We set out early, choosing to walk to the swank lawyer offices near Rockefeller Plaza. It's a familiar and not unpleasant walk and the weather is New York's best.


DSC01895




DSC01899




DSC01900




DSC01901




DSC01904



After a few minutes of case talk, I leave them to their work. For the better part of the day, I am on my own.

I can’t remember when I last had hours to kill within a handful of blocks of Bloomingdale’s. I’m not much of a shopper, but the holiday displays are out...


DSC01909
Bloomingdale's window display features "the world's two perfect couples"


...and the streets are crowded and lively and I'm thinking this might do me good – to just flow with the wave of humanity that is out and about, looking for sales, imagining that this year was no different than any other (my own moonlighting stints and work demands notwithstanding).

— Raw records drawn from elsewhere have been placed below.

Q: What does rev-vdW-DF2 give for a substitutional I impurity at a lattice site 2.1 Å beneath the (111) surface of Cu (remark: metastable, as a structure with a displaced host atom lies over 1 eV lower)?
A: The height of I above the clean surface's top atoms is -1.86 Å, the displacement of I from the lattice site is 0.20 Å, the distance from I to the nearest Cu is 2.63 Å, the Bader charge of I is -0.09 e and the largest displacement of a host atom is 0.46 Å.

Task: estimate the rev-vdW-DF2 result for I-substituted C54-TiSi2(131) (one Ti site, 2.8 Å below the Si/Ti-terminated surface) (indexed with a < b < c, I off-site after relaxation) (remark: a host atom moved far off its site; metastable, as a structure with a displaced host atom lies over 1 eV lower).
Answer: height of I above the clean surface's top atoms -2.03 Å, displacement of I from the lattice site 0.92 Å, distance from I to the nearest Si 2.62 Å, distance from I to the nearest Ti 2.66 Å, Bader charge of I -0.41 e and largest displacement of a host atom 1.24 Å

Computed values

(100) K3F2Br surface (space group Immm), 12.8 Å thick film
functional: PET-MAD-S 1.6 (machine-learned potential)
surface energy: 0.33 J/m2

I spend a long time admiring the stunning clothes I so rarely see in my home town. I’d forgotten what it was like to care about style. New York sucks you in in this way, even as you vow to never like the place again. It has a way of beguiling you with its haughtiness and rudeness. You feel proud to have once lived here, even as you're always glad to be done with it at the end of a trip back.


Ed calls during breaks, reporting on the slow pace of the deposition (one could speculate if the attorneys on the other side wanted to bring in good billables before the fiscal year ended). Let me walk back to Bleecker and wait for you there, I suggest to him.

I turn south. We came up sixth, and now I head down fifth. Past pretzels and chestnuts and hot dogs...

DSC01911



DSC01915


...past the Union Square market...


DSC01918


...and just as I approach the Village, Ed calls. Done!


And now we rush to fit in promised pieces of a day. We pick up the pace (which means Ed merely takes big strides and I run to keep up) and turn toward the lower East side. This is where Ed would come with his dad. To the deli, on Sundays. For the roast beef on rye and the pickles.


DSC01927


Katz, the oldest deli in New York, the only one where they still carve everything by hand, is crowded and I see someone tucking away a Zagat Guide and I think that by now, every place in Manhattan must have its spot on a google map and in Zagat guides. I listen to customers confer in French and then ask awkwardly for corned beef and coleslaw. A a table nearby, an old couple, surely local, slouches over their plates of food. Outsiders, insiders, mixing at Katz's. In a crowded sort of way.


DSC01931


We take our sandwiches to go and turn back slightly north, past what surely once must have been the Polish neighborhood...


DSC01938



DSC01940


... to the home of Ed’s aunt. We stay there well into the evening. I listen to the two of them review family sagas (including the present one that is playing itself out in court) and I think how important it is to sometimes sit back and hear that narrative through the conversation of someone else.


It’s late, but we’re not done with the day yet. We have another meeting with another family person – a daughter of mine who happens to be in the city for the next few days.

the three of us sit at a bar and Ed eats oysters and sips orange juice and I think that this companion of mine (occasional, traveling) has more of the New York grit and edginess here than back home. Maybe we all do.

My daughter has further plans for her evening. We wave her on as we head up to the empty fourth floor space on Bleecker Street.